Social Diplomacy: This time on the streets…

As you might already know, I am working as the political communication consultant for project. Turkayfe is a Web 2.0 based online platform that invites people to share their experiences about Turkey with the community. Our main is to brand Turkey through people’s perspectives. Instead of using mass media and mass persuasion methods, we aim to reach a brand image through telling stories about the country. We label our attempt as a social diplomacy project. Even though, mainly utilizes online communication methods, it is important not to forget that social diplomacy is inherently a ‘social’ understanding of public diplomacy, and requires face-time with the target audiences.
Last Sunday, we were at the Turkish Festival in Washington, DC. We set up a table for Turkayfe, and made our first contact with the community in Washington, DC. The Turkish expats and students in the United States, as well as American citizens interested in Turkey are two of our main target audiences. Therefore, the festival was a great opportunity for us to connect with the community. You can read more about our impressions here and here.

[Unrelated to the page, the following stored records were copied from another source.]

Ti5VAu2 (C2/m); ML-r2SCAN meta-GGA; plasma frequency 2.17 eV
interface between crystalline W3VC4 and amorphous HfO2; ML-r2SCAN meta-GGA (remark: a learned potential made the glass); work of adhesion Wad for rigid separation 1.54 J m-2
orthorhombic NaIO2F2 (#63); ML-r2SCAN meta-GGA; electron effective mass m* 1.74 mₑ
Pm-3m ScAl3(111) on Fm-3m SrS(100); ML-r²SCAN+rVV10 (remark: this method failed a lab check); work of separation 0.66 J m-2
tantalum-zirconium-aluminum-phosphorus glass (40 at.% Ta, 32 at.% Zr, 2 at.% Al and 26 at.% P); ML-r2SCAN meta-GGA (remark: a learned potential made the glass; the modulus is about 15% above a fully relaxed glass's); Young's modulus 154 GPa
tetragonal RuBa3H6O (#127), interstitial gallium atom; an ML model of the study of a defect (r²SCAN, against HSE06's band edges, with one trapped carrier's self-interaction removed) (remark: further charges may be stable); E_form (mid-gap Fermi level, growth conditions favoring the defect) 2.89 eV
cubic AlGaScY (#216), neutral gallium vacancy, Ga-rich; ML-r2SCAN meta-GGA; defect formation enthalpy ΔHf 1.17 eV
monoclinic CdSO3 (cadmium sulfite) (#14); ML-HSE06 hybrid DFT; ion-clamped dielectric constant 3.06
Ba0.5Sr0.5Zr0.25Hf0.75O3/La0.5Y0.5ScO3 on Ba0.5Pb0.5SnO3(001); an ML model of a dielectric-dependent hybrid + spin-orbit coupling (remark: this method failed a lab check); valence band offset Ev(first layer) − Ev(second layer) -0.50 eV
AgCuScF6 (C2/c); ML-r2SCAN meta-GGA; incompressibility 44.8 GPa
orthorhombic Nb2CaO4 (#57), sulfur on the oxygen site, in the growth that favours it most; ML-r²SCAN with HSE06 band edges (remark: further charges may be stable); defect formation energy at mid-gap 1.04 eV
monoclinic SnHgAg2Te2Se2 (#5); ML-HSEsol; E_form -0.23 eV per atom
ErPt2 contact to 3C-SiC(100); ML-r2SCAN meta-GGA; interfacial energy σ 1.12 J m-2
hexagonal Ga3Pa (#194), (10-10) face; ML-r2SCAN meta-GGA; WF 4.00 eV
amorphous Ti0.6Ta0.4O1.89N0.21/SiGe gate stack; ML-r²SCAN with hybrid band edges (remark: a learned potential made the glass; this method failed a lab check); conduction band offset (insulator relative to the semiconductor) 0.50 eV
amorphous Al57Ga30Si13 oxide; ML-r²SCAN+rVV10 (remark: a learned potential made the glass); E_form -2.79 eV per atom
hexagonal Mg2Sn (magnesium stannide) (#189); ML-r2SCAN meta-GGA; E_form -0.15 eV per atom
orthorhombic ordered HgTe0.5Se0.5 (#29); ML-r2SCAN meta-GGA; modulus of rigidity 12.7 GPa
Cd (P63/mmc), dilute Ru solute; ML-r2SCAN meta-GGA; heat of solution with respect to the pure elemental solute 1.59 eV
KRb2Mg12Sb9 (Cc); ML-r²SCAN+rVV10; E_form -0.57 eV per atom
monoclinic Au2RhCa8 (#12); ML-r2SCAN meta-GGA; modulus of rigidity 11.9 GPa
C12H17Cl2GeO4 (P-1); ML-r²SCAN+rVV10; predicted Eg 3.01 eV
amorphous HfxSi1−xO2 (x = 0.9)/4H-SiC gate stack; ML-r²SCAN with hybrid band edges (remark: a learned potential made the glass; this method failed a lab check); conduction band offset (insulator relative to the semiconductor) 1.08 eV
monoclinic AlSr2GeP (#11), tin on the phosphorus site, in the growth that favours it most; ML-r²SCAN+rVV10 with HSE06 band edges (remark: further charges may be stable); defect formation energy at mid-gap 1.32 eV
AlxGa1−xP (x = 0.5)–In0.1875Al0.375Ga0.4375P heterointerface, coherently strained to (001)-oriented GaAs; ML-HSE06 + spin-orbit coupling (remark: this method failed a lab check); valence band offset Ev(first layer) − Ev(second layer) -0.01 eV
amorphous Tm2Zr2O7/single-layer WSe2 gate stack; ML-r²SCAN with hybrid band edges (remark: a learned potential made the glass; this method failed a lab check; 4f levels left out); conduction band offset (insulator relative to the semiconductor) 1.99 eV
Mg(0001) on AlF3(11−20); ML-r²SCAN+rVV10 (remark: this method failed a lab check); work of separation 0.37 J m-2
tetragonal ZnMgRb2F6 (#123); ML-r2SCAN meta-GGA; incompressibility 77 GPa
P-3m1 Co2AlSi2(01-11) on P42/mnm TiO2(100); ML-r²SCAN+rVV10 with HSE06 band edges (remark: this method failed a lab check); Schottky barrier to the conduction band 0.45 eV
Sc3RuC4 contact to 4H-SiC(000-1); ML-r2SCAN meta-GGA; interfacial energy σ 1.53 J m-2
monolayer InSe on Zn(0001); ML-r²SCAN+rVV10; work of adhesion W_adh for rigid separation 0.35 J m-2
cubic SrO (strontium oxide) (#225), interstitial hydrogen atom, in the growth that favours it most; ML-r²SCAN with HSE06 band edges (remark: further charges may be stable); defect formation energy at mid-gap 1.16 eV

Shortly speaking, social diplomacy projects taking place at a grassroots level cannot survive through solely online communication technologies. The projects need to ‘solidify’, in other words, the projects should focus on creating a real community around the idea who will eventually contribute to the online communication attempts.

The people in the post photo are (from left to right) Forest and Karalyn (alumni of Bilkent University), Gizem (our founder), and me.

Here are some of my observations after spending one day at the festival and engaging with the community:
– Communication is an important aspect of project management, especially if we are running public/social diplomacy or nation/place branding projects.
– Face-to-face communication enables us to get direct feedback from people about the project.
– Giving a face to the project increases your credibility. You are no longer only a website, you are the people who are running the website.
– Meeting people who are interested in the project, who love to talk about your project definitely increases the motivation of the team members.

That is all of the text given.